A new study conducted by University of Missouri Extension economist Dr. Scott Brown demonstrates the impact of drought on farm and ranch families and the history of disaster payments.
The 2012 drought — one of the worst seen in years — caused many Missouri cattle producers to alter plans for the size of their cattle herds. The lack of pasture and hay left cattle producers will few options but to liquidate at least a portion of their herds.
According to the National Drought Mitigation Center, nearly 36% of Missouri land carried a D4 extreme drought designation by August 2012. Some weather experts suggest that a D4 level drought occurs only every 50-100 years.
The 2012 drought triggered the U.S. Department of Agriculture to make disaster payments to Missouri livestock producers under the Livestock Forage Program (LFP). These payments were not received until 2014 because of the lack of federal budget authority until the 2014 farm bill was signed into law.
Cattle and calf inventories would have been more than 1 million head larger by 2015 without the 2012 drought, according to the study. Some of the largest changes were in the beef cow inventory, with an additional 900,000 head of beef cows in the industry had the drought not occurred.
The record-high corn prices that resulted from the drought meant that Missouri calves destined for feeding were worth less than they would have been without the drought. Brown's model estimated that feeder cattle prices would have been $5.52/cwt. higher in 2012 had the drought not occurred. That difference grew to $5.76/cwt. in 2013 as feed costs made feedyards bid less for calves to enter the yard.
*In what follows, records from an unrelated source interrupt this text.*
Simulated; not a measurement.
{"formula": "Bi3Mg2Nb3O14", "space_group": "R-3m", "property": "spin–orbit splittings at the band edges", "method": {"name": "r²SCAN with spin–orbit coupling", "program": "dft", "known_error": "In our tests on 11 semiconductors with no atom heavier than tellurium, r²SCAN's split-off energies were typically 5% under the measured ones (in Carrier and Wei, arXiv:cond-mat/0403409), while its gaps are usually too narrow, and its spin splittings have had only one test against measurement (Sakano et al., arXiv:1205.3005)."}, "notes": ["The bands, and so the gap, were made self-consistent with spin–orbit coupling, with no atom moved.", "The crystal has an inversion, which with time reversal keeps every level twofold, so no band's spins are split.", "Coordinates of k are in the reciprocal axes of the conventional cell.", "The remaining notes are on the crystal's structure and ground state.", "With spin–orbit coupling a gap in r²SCAN is usually too narrow, so it needn't be nearer the real one than the gap without."], "values": {"r²SCAN_gap_without_the_coupling_eV": 2.74, "r²SCAN_gap_with_the_coupling_eV": 2.19, "valence_top_at": "zone-boundary point k = (0, 0, 1.5)", "conduction_bottom_at": "zone-boundary point k = (0, 0, 1.5)", "valence_spin_splitting_meV": 0, "valence_spin_splitting_coefficient_α_eV_Å": 0, "conduction_spin_splitting_meV": 0, "conduction_spin_splitting_coefficient_α_eV_Å": 0}, "structure": {"cell": {"a": 7.447, "c": 17.601}, "sites": [["Bi", "9d", 0.5, 0, 0.5], ["Mg", "3a", 0, 0, 0], ["Mg", "3b", 0, 0, 0.5], ["Nb", "9e", 0.5, 0, 0], ["O", "6c", 0, 0, 0.1109], ["O", "18h", 0.1307, 0.8693, 0.6858], ["O", "18h", 0.1444, 0.8556, 0.4434]], "relaxed_in": "r²SCAN", "starting_structure": "a calculated one from the Materials Project"}, "ground_state": {"method": "r²SCAN", "program": "dft", "energy_above_hull_meV_per_atom": 68, "magnetic_order": "none"}, "notes_on_the_results": {"notes": ["Without the coupling, the valence edge at the zone-boundary point k = (0, 0, 1.5) has three levels within 261 meV. With it, the second pair of levels there lies 3.8 meV lower than the first, and the third 265 meV lower. The closest fit to one threefold level has a split-off energy of 5.9 meV. That doesn't count as a value, since unrelated levels can fit so small an energy by chance.", "Without the coupling, the conduction edge isn't a threefold level that lies clear of the other bands, so it gets no split-off energy.", "The remaining notes are on the crystal's structure and ground state.", "Without spin–orbit coupling, a wide gap in r²SCAN of an oxide of Bi is typically within about 10% of the measured edge of absorption."]}, "run_times": {"this_property": ["r²SCAN+SOC single point with band energies (22 atoms, 50 k-points, with a search for the band edges over many further k-points): 14 s on 16 vCPUs (AMD EPYC)."]}}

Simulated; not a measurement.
{"formula": "YRh2Ge2", "space_group": "I4/mmm", "property": "core-level shift in X-ray photoemission", "of": {"line": "Rh 3d", "reference": "rhodium, in space group 225"}, "method": {"name": "r²SCAN without spin–orbit coupling, with a core electron lifted to the Fermi level on one atom in a supercell of 40 atoms, and the valence electrons relaxed (ΔSCF). Our own script subtracts the reference crystal's result", "program": "VASP 6.6.1", "known_error": "In our tests on 43 lines of metals it missed the measured shifts by 0.3 eV on average, and Pd's and Pt's in intermetallics were about 0.6 too high."}, "notes": ["A positive shift is a higher binding energy than the reference's. The initial-state part is from the level's depth in the ground state, and the screening part is positive where the hole is screened less well than in the reference. Satellites, vibrations and surfaces are left out.", "The level's depth is from the crystal's own cell, and the screening part from two runs of the supercell with the same settings, with the hole and without. There the hole's atom is a species of its own, and the others may have softer PAW files.", "The reference was calculated at its measured structure."], "values": {"binding_energy_from_the_fermi_level_eV": 307.34, "binding_energy_shift_eV": 0.14, "initial_state_part_eV": -0.12, "screening_part_eV": 0.27, "counted_from": "the Fermi level", "reference_counted_from": "the Fermi level"}, "structure": {"cell": {"a": 4.109, "c": 10.304}, "sites": [["Y", "2a", 0, 0, 0], ["Rh", "4d", 0, 0.5, 0.25], ["Ge", "4e", 0, 0, 0.3779]], "relaxed_in": "r²SCAN", "starting_structure": "a measured one from the Crystallography Open Database"}, "ground_state": {"method": "r²SCAN", "program": "our DFT code", "energy_above_hull_meV_per_atom": 0, "magnetic_order": "none"}, "run_times": {"this_property": ["VASP, r²SCAN ground state with its core levels, 2 runs: 19 s (1 atom, 25×25×25 k-mesh) and 77 s (5 atoms, 972 k-points) on 16 vCPUs (AMD EPYC).", "VASP, r²SCAN ΔSCF core-level binding energy from a ground state and a core-hole run, 2 runs: 6.3 min (40 atoms, 32 k-points) and 7.0 min (27 atoms, 4×4×4 k-mesh) on 16 vCPUs.", "Together these used 4.0 vCPU-hours.", "Its runs, timed or not, include those on its reference."]}}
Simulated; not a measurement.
{"formula": "HgAl2O4", "space_group": "I-4", "property": "refractive index and optical absorption", "method": {"name": "r²SCAN by independent particles, moved to HSE06's gap, without excitons, local fields, phonons or spin–orbit coupling", "program": "dft", "known_error": "In our tests on 54 crystals with direct gaps over 1.2 eV, it missed the refractive index measured below the gap by 3% on average, while Abbe numbers were about a quarter too high, and absorption near the edge was often only half the measured."}, "notes": ["If p, d or f levels of Hg form a band edge, spin–orbit coupling mixes them, which can shrink the spread between polarisations.", "The onsets share the error of HSE06's gap. In our tests on 150 semiconductors to which it gave 1 to 4 eV, HSE06 missed the measured gap by 0.3 eV on average, and was up to about 1 eV too narrow in ionic ones.", "The remaining notes are on the crystal's structure and ground state.", "The gap in r²SCAN is typically 20 to 30% too narrow, by our tests."], "caution": "Some of these results are doubtful; see the notes after them.", "structure": {"cell": {"a": 4.871, "c": 8.087}, "sites": [["Hg", "2a", 0, 0, 0], ["Al", "2b", 0, 0, 0.5], ["Al", "2c", 0, 0.5, 0.25], ["O", "8g", 0.1566, 0.2543, 0.3771]], "relaxed_in": "r²SCAN", "starting_structure": "a calculated one from the Open Quantum Materials Database"}, "values": {"refractive_index_at_long_wavelengths": 1.8, "electronic_permittivity": 3.23, "refractive_index_at_589_nm": 1.84, "refractive_index_at_589_nm_by_polarisation": {"across c": 1.86, "along c": 1.81}, "birefringence_at_long_wavelengths": 0.05, "birefringence_at_589_nm": 0.053, "abbe_number": 23, "onset_of_direct_absorption_at_1_per_μm_eV": 3.7, "onset_above_band_gap_eV": 0.69, "onset_of_direct_absorption_at_10_per_μm_eV": 4.34, "direct_absorption_at_589_nm_per_μm": 0, "efficiency_of_an_ideal_solar_cell_0.5_μm_thick_by_direct_absorption_percent": 0.4}, "ground_state": {"method": "r²SCAN", "program": "dft", "energy_above_hull_meV_per_atom": 101, "magnetic_order": "none"}, "notes_on_the_results": {"notes": ["Every transition is moved up by 1.14 eV, which makes the least direct gap 3.68 eV, as in HSE06. The band gap in HSE06 is 3.02 eV, and without phonons nothing is absorbed between the two.", "The transition across r²SCAN's least direct gap, at Γ, is allowed: its Kane energy 2|p|²/m is 1.94 eV, as a mean over polarisations (0.94 across c and 3.9 along c). That is summed over the 3 transitions within about 0.03 eV of the lowest.", "Some polarisation reaches 1 per μm at 3.68 eV, and at 3.77 eV all of them do, a spread of 0.09 eV. By axis, it is first reached at 3.77 eV across c and 3.68 eV along c.", "Up to 11 eV, the mean ε₂, smoothed by 0.1 eV, has peaks of 2.6 at 5.3 eV, 3.2 at 5.9 eV and 3.8 at 10.3 eV.", "Sunlight (AM1.5G) offers 1.8 mA/cm² above the band gap of 3.02 eV, of which a film 500 nm thick on a mirror, with no reflection at its front, absorbs 0.2 by direct transitions. With only the radiative loss of a perfect absorber with that gap, a film's efficiency would be 0.4%. With so indirect a gap a real film also absorbs with a phonon's help, as silicon does, and could be far more efficient.", "Spin–orbit coupling, which is left out, narrows the least direct gap by 0.05 eV, and may move the onsets by as much."]}, "run_times": {"this_property": ["HSE06 single point with band energies (7 atoms, 5×5×5 k-mesh, bands at 4 k-points): 14 s on 16 vCPUs (Intel Xeon).", "r²SCAN single point with independent-particle optics (7 atoms, 6×6×6 k-mesh, 47 bands, k·p interpolation between the k-points): 31 s on 4 vCPUs (Intel Xeon).", "r²SCAN single point with independent-particle optics (7 atoms, 6×6×6 k-mesh, 1 k-point for the optics, 12 empty bands): 11 s on 4 vCPUs (Intel Xeon).", "Together these used 6.5 vCPU-minutes."]}}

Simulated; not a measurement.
{"formula": "Ti4Sn2N", "space_group": "Pbam", "property": "Mössbauer parameters", "of": {"nucleus": "119Sn"}, "method": {"name": "r²SCAN", "program": "dft", "known_error": "In our tests its isomer shifts missed 27 measured ones by 0.12 mm/s on average, and its splittings were typically a quarter off, and too large for tin(II)."}, "notes": ["The parameters are for atoms at rest. Velocities are for the γ ray of 23.87 keV. The splitting has the sign of eQVzz, for the excited level's tabulated quadrupole moment Q of −132 mb (Stone, IAEA, INDC(NDS)-0833, 2021).", "The isomer shift is against CaSnO₃ or SnO₂, from the density at the nucleus by a straight line that is fitted to the measured shifts of 27 sites. How well it ranks similar crystals hasn't been tested.", "Spin–orbit coupling is left out, which can move the gradients at and beside Sn. In our tests it moved some heavy elements' by next to nothing, and Bi's in Bi₂Se₃ by over half."], "structure": {"cell": {"a": 7.284, "b": 10.162, "c": 3.156}, "sites": [["Ti", "4g", 0.1635, 0.0701, 0], ["Ti", "4h", 0.1288, 0.8202, 0.5], ["Sn", "4g", 0.0577, 0.3604, 0], ["N", "2b", 0, 0, 0.5]], "relaxed_in": "r²SCAN", "starting_structure": "a calculated one from the Alexandria database"}, "values": {"sites": {"Sn": {"isomer_shift_mm_per_s": 1.79, "quadrupole_splitting_mm_per_s": 1.56, "Vzz_1e21_V_per_m2": -18.1, "asymmetry": 0.5, "Vzz_axis": "at 47° to its shortest bond (to Ti)"}}}, "ground_state": {"method": "r²SCAN", "program": "dft", "energy_above_hull_meV_per_atom": 69, "magnetic_order": "none"}, "notes_on_the_results": {"notes": ["By Löwdin's projections, Sn's valence shell holds 1.38 s and 3.11 p electrons, of which the p orbital along the axis of Vzz holds 1.19 electrons, and the two across it 0.96 each on average. These counts move charge from anions to cations, so they compare only between sites with like neighbours, and to about 0.03 electron. In our tests such counts followed large changes of a gradient, but not always those of about 10%. In a few test crystals an s electron was worth about +3.6 mm/s of shift, and a p electron −0.4."]}, "run_times": {"this_property": ["r²SCAN single point with electric field gradients, 2 runs (14 atoms): 17 s (400 k-points) and 29 s (800 k-points) on 16 vCPUs (Intel Xeon).", "r²SCAN single point (14 atoms, 400 k-points): 8 s on 16 vCPUs (AMD EPYC).", "Together these used 14 vCPU-minutes."]}}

To put these prices changes into context for Missouri cattle producers, Brown explained that the $5.52 lower feeder cattle prices reduced the value of the Missouri feeder cattle inventory by more than $50 million in 2012.
Current data show that the Missouri cattle industry made up $1.433 billion of Missouri’s total gross domestic product in 2014.
Missouri’s attempt to change taxes
The 2016 Missouri General Assembly passed SB641, which would exempt disaster program payments from state income tax calculations. SB641 is retroactive to 2014, which covers the 2012 LFP payments that many Missouri producers received in 2014. The effect of SB641 for the 2014 tax year could reduce state income tax collections by $11.8 million.
State Sen. Dave Schatz introduced SB641 as a “fair and justified tax cut for farm and ranch families,” but the bill was vetoed by Missouri Gov. Jay Nixon. Currently, the government taxes disaster assistance as income. No other disaster program is taxed as income by the federal and state governments. Agricultural groups believe this money would be better infused into rural communities that are struggling in the midst of natural disasters.
Missouri Cattlemen’s Assn. president Keith Stevens said Brown's study confirms the importance of SB641, which would exempt disaster payments from state income tax, and the need to override Nixon's veto. Brown's study concluded that SB641 will result in more money being circulated in Missouri's economy.
"The income tax refunds available under SB641 will come at an opportune time for cattle producers and rural Missouri communities who are dealing with lower cattle as well as other agricultural commodity prices," Brown said. "These monies will multiply through local communities as farmers and ranchers make purchases that might otherwise have to be delayed this year due to the cattle price situation."